Tuesday, October 15, 2002

Boneyard

"Attentiveness is the path to true life;
Indifference is the path to death.
The attentive do not die;
The indifferent are as if they are dead already."
- Dhammapada

Somebody else got fired yesterday. And today, we got pizza. Hmm. I guess it's quicker than a cake order. Plus, bakeries don't usually deliver without an additional charge. One girl called it the "Pat on the Head" pizza. The patteroni pizza. With extra cheese. Somebody got fired, and we got pizza.

One guy thinks that we have enough work to create the appearance of actually working for the next few days or so, equating it to making a peanut butter and jelly sandwich when you are almost out of peanut butter. "You have to start kinda thin at the beginning," as he pretends to scrape peanut butter around his palm on his invisible slice of bread with his invisible knife. "You have to spread it to the edge and then see if you can kinda spread it out to the sides, like this... no jelly, though... we can't afford that."

"How is the company morale?" I'm not sure what exactly makes me feel so poisoned by this question. If it's not the completely useless and insulting point of anyone asking a question they already know the answer to, then what is it? Is it that I've been used in a handout here and there to sell a service that doesn't exist at this company? Or that I can't stand being around some people who are as shallow as pie pans, and as easy to read as a cheap comic book? Maybe I feel sick because it's payday, and we have yet to be paid today. Is this the day that the place went under? And shouldn't I care, instead of wondering how I'm going to move all of my shit out of this office and into my foyer for the second time in ten months?

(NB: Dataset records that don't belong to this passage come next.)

Estimates from a network trained on simulations for real and hypothetical materials.

At the ML-r2SCAN+rVV10 level, amorphous Si19In32Ga16S33 (remark: a learned potential made the glass) shows an elastic modulus of 50.0 GPa. At the ML-r2SCAN+rVV10 level, amorphous Sn45Zr34Au15Ge6 oxide (remark: a learned potential made the glass) shows an elastic modulus of 115 GPa. According to ML-r2SCAN+rVV10, amorphous Zr56Mg39Y5 oxide (remark: a learned potential made the glass) has an elastic modulus of 135 GPa. At the ML-r2SCAN+rVV10 level, amorphous 66.7HfO2–17P2O5–16.4TiO2 (mol%) (remark: a learned potential made the glass) shows an elastic modulus of 100 GPa. According to ML-r2SCAN+rVV10, amorphous 73.4SiO2–19In2O3–7.6B2O3 (mol%) (remark: a learned potential made the glass) has an elastic modulus of 67 GPa. At the ML-r2SCAN+rVV10 level, amorphous 64.6SiO2–24.2Al2O3–11.2ZrO2 (mol%) (remark: a learned potential made the glass) shows an elastic modulus of 88 GPa. According to ML-DFT-r2SCAN, amorphous Fe72B18Mo10 (remark: a learned potential made the glass; the modulus is about 15% above a fully relaxed glass's) has an elastic modulus of 170 GPa. According to ML-r2SCAN+rVV10, amorphous 52.7SnO2–39.8ZnO–7.5In2O3 (mol%) (remark: a learned potential made the glass) has an elastic modulus of 116 GPa. According to ML-r2SCAN+rVV10, amorphous Si0.68Mg0.32O1.081N0.4 (remark: a learned potential made the glass) has an elastic modulus of 122 GPa. At the ML-r2SCAN+rVV10 level, amorphous Ge22Sb17Zn15Se46 (remark: a learned potential made the glass) shows an elastic modulus of 31.5 GPa. According to ML-r2SCAN+rVV10, amorphous Mn oxynitride with 47% N (remark: a learned potential made the glass) has an elastic modulus of 73 GPa. At the ML-r2SCAN+rVV10 level, amorphous Ti0.73Ba0.27O0.847N0.589 (remark: a learned potential made the glass) shows an elastic modulus of 95 GPa. At the ML-r2SCAN+rVV10 level, amorphous 76.4Al2O3–18.2GeO2–5.5Ga2O3 (mol%) (remark: a learned potential made the glass) shows an elastic modulus of 155 GPa. According to ML-DFT-r2SCAN, amorphous Hf35B54Ti11 (remark: a learned potential made the glass; the modulus is about 15% above a fully relaxed glass's) has an elastic modulus of 224 GPa. At the ML-DFT-r2SCAN level, amorphous Fe50Si24Ta21P5 (remark: a learned potential made the glass; the modulus is about 15% above a fully relaxed glass's) shows an elastic modulus of 171 GPa. At the ML-r2SCAN+rVV10 level, amorphous Si0.64B0.31La0.05O0.91N0.607 (remark: a learned potential made the glass) shows an elastic modulus of 104 GPa.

Properties predicted by machine learning for possibly hypothetical materials

At the ML-DFT (r2SCAN) level, VNi3 on top of CdS(10-10) shows an interfacial energy σ of 0.93 J/m^2.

Predictions of a model fitted to DFT for real and hypothetical materials (not simulated directly):

crystal  space group  system  theory  result
orthorhombic In₃Pd₂Mg₈ (1 3 1)  Cmmm, orthorhombic  -  ML-RPBE  adsorption energy of OH by RPBE -1.5 eV
triclinic Pt₂Ir₆B₈Ge₃ (0 0 1)  P1̄, triclinic  -  an ML model of the study of adsorption in HSE06+D4 (starting from r2SCAN's structures)  adsorption energy of S by HSE06+D4 -0.8 eV
orthorhombic ScYSe₃ (0 1 0)  Pna2₁, orthorhombic  -  ML-DFT-r2SCAN  adsorption energy of F by r2SCAN -1.1 eV
tetragonal SnCa₂S₄ (1 1 0)  I4̄2m, tetragonal  -  ML-RPBE  adsorption energy of O by RPBE 1.2 eV
ZrNiBeB  Cmcm  (041) surface  ML-RPBE  adsorption energy of N by RPBE -1.7 eV
orthorhombic barium carbide (1 1 0)  Cmce, orthorhombic  -  ML-RPBE  adsorption energy of S by RPBE -1.0 eV
monoclinic TiHf₂N₂ (0 1 0)  C2/m, monoclinic  -  an ML model of the study of adsorption in HSE06 (starting from r2SCAN+rVV10's structures)  adsorption energy of CO by HSE06 -3.3 eV
SiGe  Pnma  (100) surface  ML-RPBE  adsorption energy of N by RPBE 0.2 eV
{"compound": "Nb5Pb2Te2", "space_group": "Cmmm", "system": "(100) surface", "method": "ML-r2SCAN+rVV10", "vacuum work function [eV]": 4.30}
{"compound": "InPdF6", "space_group": "#173", "method": "ML-r2SCAN meta-GGA", "estimated electronic band gap [eV]": 0.91}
PdNp4Y2Na3O16 (No. 19) | ML-r2SCAN | bulk modulus (K) 110 GPa
Mg4SrBa2O2 (No. 71) | ML-r2SCAN | bulk modulus (K) 32 GPa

formula  symmetry  method  zero point energy [meV/atom]
NaLiTeSe3  P21/m  ML-r2SCAN+rVV10  26.1
Ra7Pd14PtF58  Imm2, no. 44  ML-r2SCAN  47.2
Sr6NbSe8  Fm-3m, no. 225  ML-r2SCAN  22.5
Ge2SeS2  Cc, no. 9  ML-r2SCAN+rVV10  35.0
Mn5In4Rh6S10O10  Pmma, no. 51  ML-r2SCAN  51.8
Na4Li2Fe3O12  P2/m  ML-r2SCAN  64.9
AuSb3  P6/mcc, no. 192  ML-r2SCAN  16.7
LiAl3P2Se2  P-4m2  ML-r2SCAN+rVV10  51.0
RuAu3P3  P-6, no. 174  ML-r2SCAN  35.9
Ca3Mg7Ru  P63/mmc, no. 194  ML-r2SCAN  30.3
BiWO4F  C2/m, no. 12  ML-r2SCAN  59.2
BaNiO3  Pm-3m, no. 221  ML-r2SCAN+U  44.5
ReNBr4  I4  ML-r2SCAN+rVV10  37.7
La2NaInSe5  Pnma, no. 62  ML-r2SCAN  22.8
Cu8Si2Al  C2/m  ML-r2SCAN  35.7
BaLaInO4  Pca21, no. 29  ML-r2SCAN  46.5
# Neural-network predictions for possibly hypothetical materials (not calculations)

crystal  symmetry  functional  elastic shear modulus [GPa]
B8Cu7O19  #15  ML-DFT-r2SCAN  46.4
AgMnLaSi2  #119  ML-DFT-r2SCAN  61
Pt3CoFe7Li2O17  #143  ML-r2SCAN+U  66
Ir9O  Pmmn  ML-r2SCAN+rVV10  165
In3Au2GaCa3  #189  ML-DFT-r2SCAN  30.6
ZrTlNaS2O  #14  ML-DFT-r2SCAN  18.9
HgAuTe2  P21/c  ML-r2SCAN+rVV10  12.9
PdNiRe5  #33  ML-DFT-r2SCAN  147
V2Al  #227  ML-DFT-r2SCAN  44.9
Sc2CuS4  #227  ML-DFT-r2SCAN  27.3
La6Sb3AsP2  #12  ML-r2SCAN+rVV10  38.5
Mn4MoNb3  #123  ML-DFT-r2SCAN  95
Zr3MnCo3Pd  P4mm  ML-DFT-r2SCAN  60
Zr3Al4V10Mo2Ir2  I4/mmm  ML-DFT-r2SCAN  77
BiAgO2  #9  ML-DFT-r2SCAN  15.2
CaZr3NbSn3Ir  Pm  ML-DFT-r2SCAN  52
MgTa2O6  #2  ML-DFT-PBEsol  59
Y3LaSi3  #161  ML-DFT-r2SCAN  42.0
Ga5Ni3Sm2  #191  ML-DFT-r2SCAN  63
Ga2W4C3  #6  ML-DFT-r2SCAN  133
Zn2Mn5K2Sb4As2  #157  ML-DFT-r2SCAN  17.4
K3NaGa4O8  Pca21  ML-r2SCAN+U  33.4
Zn4AuIr2  #65  ML-DFT-r2SCAN  60
Ru11Ce4Ba2  #164  ML-DFT-r2SCAN  20.5
Ti4HfC4N  #166  ML-DFT-r2SCAN  205
Ag6Cu2ZnTl3F12  #35  ML-DFT-r2SCAN  13.3
Lu4Sc2O9  #165  ML-DFT-r2SCAN  78
NiGeGa2O6  #69  ML-DFT-r2SCAN  89
CaAlV2O6  P21  ML-r2SCAN+U  101
W3Cu2Se4  #2  ML-DFT-r2SCAN  28.4
Mn4Pd3Pt6PbO21  R3  ML-r2SCAN+U  74
CuGd2KTeSe3  #63  ML-r2SCAN+rVV10  25.2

# ML estimates for known or invented materials (not calculations)

ML-r2SCAN with HSE06 band edges gives interstitial P in Ca2ZnAsP (space group P21/m) (remark: further charges may be stable) a transition level above valence band (0/-1) of 0.3 eV.
ML-r2SCAN predicts that Ag$_{2}$ZnSnS$_{4}$ (space group I$\bar{4}$) (temperature: 300) has a mean lattice thermal conductivity with one isotope of each element at 300 K by the Boltzmann equation in r2SCAN of 0.8 W/(m K).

A fitted model's guesses for possibly hypothetical materials.

At the ML-r2SCAN meta-GGA level, glassy MgO–ZnO–Al$_2$O$_3$ (45.5 mol% MgO, 40.9 mol% ZnO, 13.6 mol% Al$_2$O$_3$) (remark: a learned potential made the glass) shows a static dielectric constant of 10.2.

When I was a little kid, I thought that you go to school and you work hard and you do well; then you go to college and you work harder still (plus you drink beer and probably have a decent set of boobs by then and hopefully a car, of which I had neither), and you do well; and when you get out of college, even if you don't set the world on fire being whatever it is you hoped to be, then you could at least have a job where you didn't have to worry every day if you were going to lose it. Especially if you didn't care.

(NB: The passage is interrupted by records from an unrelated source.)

# Surrogate-model predictions for materials that may not exist (not simulated directly)

| crystal | symmetry | case | method | remark | result |
|---|---|---|---|---|---|
| Th5Ge4Sb | I4/m | - | ML-r2SCAN+rVV10 | - | estimated band gap 0.00 eV |
| Al42As36P22 glass (at.%) | - | - | ML-r2SCAN+rVV10 | a learned potential made the glass | formation energy -0.51 eV/atom |
| BiTi2O5 | P21/m | at 300 K | ML-r2SCAN+U | - | isotopically pure lattice thermal conductivity 3.15 W/(m K) |
| Al3PdLa4 | P4/mmm, no. 123 | - | ML-DFT (r2SCAN) | - | plasma frequency 3.12 eV |
| MnCuP2Se6 | P1, no. 1 | - | ML-r2SCAN+rVV10 | - | shear modulus 15.9 GPa |
| Ta3Pt on amorphous SiO2 | - | - | ML-DFT (r2SCAN) | a learned potential made the glass | unrelaxed work of separation 2.05 J/m² |
| K3AsP3 | C2/c, no. 15 | temperature: 300 | ML-r2SCAN+rVV10 | - | mean lattice thermal conductivity with one isotope of each element at 300 K by the Boltzmann equation in r2SCAN 0.70 W/(m K) |
| Bi3SbP6N14 | R-3m | O on N's site | ML-hybrid DFT (HSE06) | further charges may be stable | transition level above valence band (+1/0) 2.43 eV |
| Bi in Ru at 600 K | - | - | ML-DFT (r2SCAN) | - | free energy of segregation to grain boundaries -1.05 eV |
| Sr (001) on a NaF (110) substrate | - | - | ML-r2SCAN+rVV10 with HSE06 band edges | - | electron barrier 1.17 eV |
| Ga4SrO7 | Pmn2_1, no. 31 | Ga interstitial (Ga_i) | ML-r2SCAN with HSE06 band edges | further charges may be stable | transition level above valence band (+1/0) 4.56 eV |
| amorphous Ge0.6Ga0.4O1.8 on GaN | - | - | ML-r2SCAN with hybrid band edges | a learned potential made the glass; this method failed a lab check | electron barrier 0.82 eV |
| Ni (001) on a LiTaO3 (10−10) substrate | - | - | ML-r2SCAN+rVV10 with HSE06 band edges | - | electron barrier 1.47 eV |
| Ti4Nb3Al | Im-3m | - | ML-DFT (r2SCAN) | - | estimated band gap 0.00 eV |
| V16CuBa7O48 | P1, no. 1 | - | ML-r2SCANh | - | formation energy -2.79 eV/atom |
| a-ZrO2 covered by crystalline Ta3Ti | - | - | ML-DFT (r2SCAN) | a learned potential made the glass | unrelaxed work of separation 3.95 J/m² |
| Ga4ZnPd3Y2(001) slab | P-4m2, no. 115 | - | an ML model of the study of adsorption in HSE06+D4 (starting from r2SCAN's structures) | - | adsorption energy of F by HSE06+D4 -2.17 eV |
| W (110) on a NaCl (110) substrate | - | - | ML-r2SCAN+rVV10 with HSE06 band edges | - | electron barrier 2.11 eV |
| FeGa3 | P42/mnm | Nb on Ga's site | ML-r2SCAN with HSE06 band edges | further charges may be stable | transition level above valence band (+1/0) 0.70 eV |
| In0.25Ga0.75As0.25Sb0.75–Cd0.375Mg0.625S0.375Te0.625 heterointerface, coherently strained to (001)-oriented InP | - | - | ML-HSE06+SOC | this method failed a lab check | electron barrier from the first layer into the second 0.34 eV |
| CaMgSi | P-62m | - | ML-DFT (r2SCAN) | - | formation energy -0.48 eV/atom |
| largely disordered Tl3Cd on amorphous ZrO2 | - | - | ML-DFT (r2SCAN) | a learned potential made the glass; this method failed a lab check | effective work function 3.88 eV |
| Y3Sb3IrRh | Cmce | - | ML-DFT (r2SCAN) | - | formation energy -1.08 eV/atom |
| InCs3O3 | Cmcm, no. 63 | - | ML-r2SCAN+U+rVV10 | - | formation energy -1.53 eV/atom |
Neural-network predictions (not calculations):

crystal, symmetry, case, theory, remark, result
tetragonal MnZn2Ga2P4(001) surface, "I-42m, No. 121", -, ML-r2SCAN meta-GGA, -, energy of adsorption of CO (r²SCAN meta-GGA) -0.45 eV
rhombohedral Na3Pb2ClF6, "R-3c, No. 167", Va_{F} center, ML-HSE06 hybrid DFT, further charges may be stable, (0/-) charge transition level above the VBM 4.40 eV
YSr8Al4, I4/mmm, (100) surface, ML-RPBE, -, Ead of O using RPBE -2.80 eV
monoclinic Ca2InGeN, "P21/m, No. 11", -, ML-r2SCAN meta-GGA, -, modulus of rigidity (G) 34.0 GPa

At the ML-DFT-HSE06 level, VS2O7 in P-1 shows a predicted band gap of 3.06 eV.
According to ML-DFT-HSE06, CuGa2RhS5 in P21/m has a predicted band gap of 1.74 eV.
At the ML-DFT-HSE06 level, Fr2CdCl5 in I4mm shows a predicted band gap of 1.10 eV.
According to ML-DFT-HSE06, CsCdInS3 in Cmcm has a predicted band gap of 2.56 eV.
At the ML-DFT-HSE06 level, LuSiBO5 in P21/c shows a predicted band gap of 7.38 eV.
According to ML-GW (G0W0 from r2SCAN), Hf2CoRhSb2 in Pm has a predicted band gap of 1.18 eV.
At the ML-DFT-HSE06 level, Ge2SeO in P21/m shows a predicted band gap of 1.62 eV.
At the ML-GW (G0W0 from r2SCAN) level, La6WO12 in R-3 shows a predicted band gap of 5.10 eV.
At the ML-GW (G0W0 from r2SCAN) level, CeHf3O8 in P1 shows a predicted band gap of 3.99 eV.
According to ML-DFT-HSE06, CeGdF6 in Immm has a predicted band gap of 4.71 eV.
According to ML-DFT-HSE06, Gd2Fe3O7 in Pnnm has a predicted band gap of 1.41 eV.
According to ML-DFT-HSE06, Ag3Sc2(VO4)3 in Ia-3d has a predicted band gap of 3.45 eV.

Learned estimates of DFT results for real and hypothetical materials

Formula	Space group	Method	G [GPa]
monoclinic As8 Cu13 La1 Mo4	Cm	ML-r²SCAN	48.9
cubic Al1 Li1 Mg1 Zr1	F-43m	ML-r²SCAN	45.1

crystal & symmetry & system & method & VBM depth below vacuum [eV] \\
\hline
SrCoZr2N4 (151) surface & Cmcm & from the bulk band edges & ML-DFT-HSE06 & 3.63 \\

If i would have known that then, if I would've known that life wasn't going to be like that, results produced by results, then I would've moved to another country and taken more chances.

People can always say the pedestrian, "It's better than digging a ditch. You should be lucky that you even have a job. Life is not fair." And to that I say, "I didn't go to all the trouble for such little incentive. And I didn't major in ditch digging. And if I believed you, then I'd stay here."

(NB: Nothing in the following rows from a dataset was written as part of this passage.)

# ML estimates (not calculations)

ML-r2SCAN run on TaAl₃ contact to InGaP₂ (110) finished: interface energy = 1.10 J m⁻²
ML-r2SCAN run on CuGaZr (space group Pmn2₁) finished: estimated band gap Eg = 0.00 eV
ML-r2SCAN+rVV10 run on AlCsS₃ (space group P2₁/c), at 300 kelvin finished: phonon thermal conductivity of the isotopically pure crystal = 0.72 W/m·K
ML-r2SCAN+rVV10 run on AsBa (space group P-62m), at 300 kelvin finished: phonon thermal conductivity of the isotopically pure crystal = 2.42 W/m·K
ML-r2SCAN+rVV10 run on CuPt₂Sc (space group Cmcm), (010) surface finished: WF = 4.83 eV
ML-r2SCAN run on C₁₇H₁₇BrClNO₃ (space group P-1), at 300 kelvin finished: phonon thermal conductivity of the isotopically pure crystal = 1.29 W/m·K
ML-r2SCAN run on O₇SbY₃ (space group P-1), Sb–Y antisite pair, charge: 0 finished: ΔE for site exchange of a nearby atom pair = 1.89 eV
ML-r2SCAN run on Fe₁₄NiRh (space group Cmmm), (131) surface finished: WF = 4.78 eV
ML-r2SCAN run on Be₂₄RuSe₃₆Zr₅ (space group P-3) finished: bulk modulus B0 = 67 GPa
ML-r2SCANh run on K₄Li₄Mo₃Se₇ (space group Fm-3m) finished: static dielectric constant ε0 = 8.8
ML-r2SCAN+rVV10 with HSE06 band edges run on P2₁3 RuGe (110)/Fm-3m KI (110) heterostructure finished: VBO (film − the substrate) = 2.32 eV
ML-r2SCAN with HSE06 band edges run on Pd₃B contact to ZnO (000-1) (remark: this method failed a lab check) finished: Schottky barrier Φn = 0.13 eV
ML-r2SCAN with HSE06 band edges run on Ag₃Ge₃P₆Sn₂ (space group I-43m), O_P center (remark: further charges may be stable) finished: ε(0/−1) − Ev = 0.11 eV
ML-r2SCAN+rVV10 with HSE06 band edges run on Cu (111) on NaTaO₃ (001) finished: Schottky barrier Φn = 0.22 eV
ML-r2SCAN run on Y6InAl5 (space group Immm) finished: ħω_p = 3.26 eV
ML-r2SCAN+rVV10 with HSE06 band edges run on Fm-3m Cu (100)/I4₁/a CaMoO₄ (112) interface (remark: this method failed a lab check) finished: Schottky barrier Φn = 0.54 eV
Values estimated by a neural network.

Calculations on RbIn(PO₄)(OH) (space group No. 96) with ML-DFT (r2SCAN) yield a Debye temperature TD of 385 K.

Estimates, from a fitted model

Columns: ML-estimated c lattice parameter [Å]; ML-estimated shear modulus [GPa]; ML-estimated thermal conductivity [W/(m K)]; ML-estimated heat of formation [eV per atom]
FeCuCl4 (P-42c), 11.6, 9.1, 1.69, -1.0
Ce15.7V0.6Co67.8Cu15.85Fe0.05 (P6/mmm), 4.47, 48.3, 16.5, -0.14
Ta3W (P-6m2), 5.8, 82, 48.5, -0.05
SrMo4As2O16 (I-42m), 10.1, 23.6, 1.80, -2.0
Fe7La2 (P6_3/mmc), 8.8, 33.7, 8.3, 0.00
CeGe2O2 (P4/mbm), 9.6, 44.8, 6.6, -2.1
V2ScK2RbO8 (P-3m1), 7.4, 28.6, 2.03, -2.7
PbAu (I4_1/amd), 5.8, 17.3, 41.7, -0.11
Bi1.89In0.11Se3 (R-3m), 40.7, 18.9, 0.80, -0.32
Ca9Cl2O8F16 (R-3), 11.0, 21.0, 1.39, -3.2
V0.23Nb0.77B2 (P6/mmm), 3.75, 226, 71, -0.73
AuOF (R-3m), 10.0, 26.9, 5.5, -0.51
In2Ba4S5O2 (P4/mbm), 11.4, 25.9, 0.97, -2.1
Al8Te41 (R-3), 11.4, 12.4, 2.39, -0.23
BaPt3P (I41md), 7.4, 46.3, 10.5, -0.9
EuZn2Bi2 (P-3m1), 7.8, 19.4, 2.30, -0.47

To the people who try to make us feel insecure about out present futures, who manipulate us into feeling somehow grateful to have a job that doesn't really exist, I hope the day comes soon. When everyone finds out that you were officially nobody all along, even though your business card seemed to spell out a different story in six words or less.

And I also hope one day that we all hear about it, wherever we all might be. That's beginning to sound very fair to me.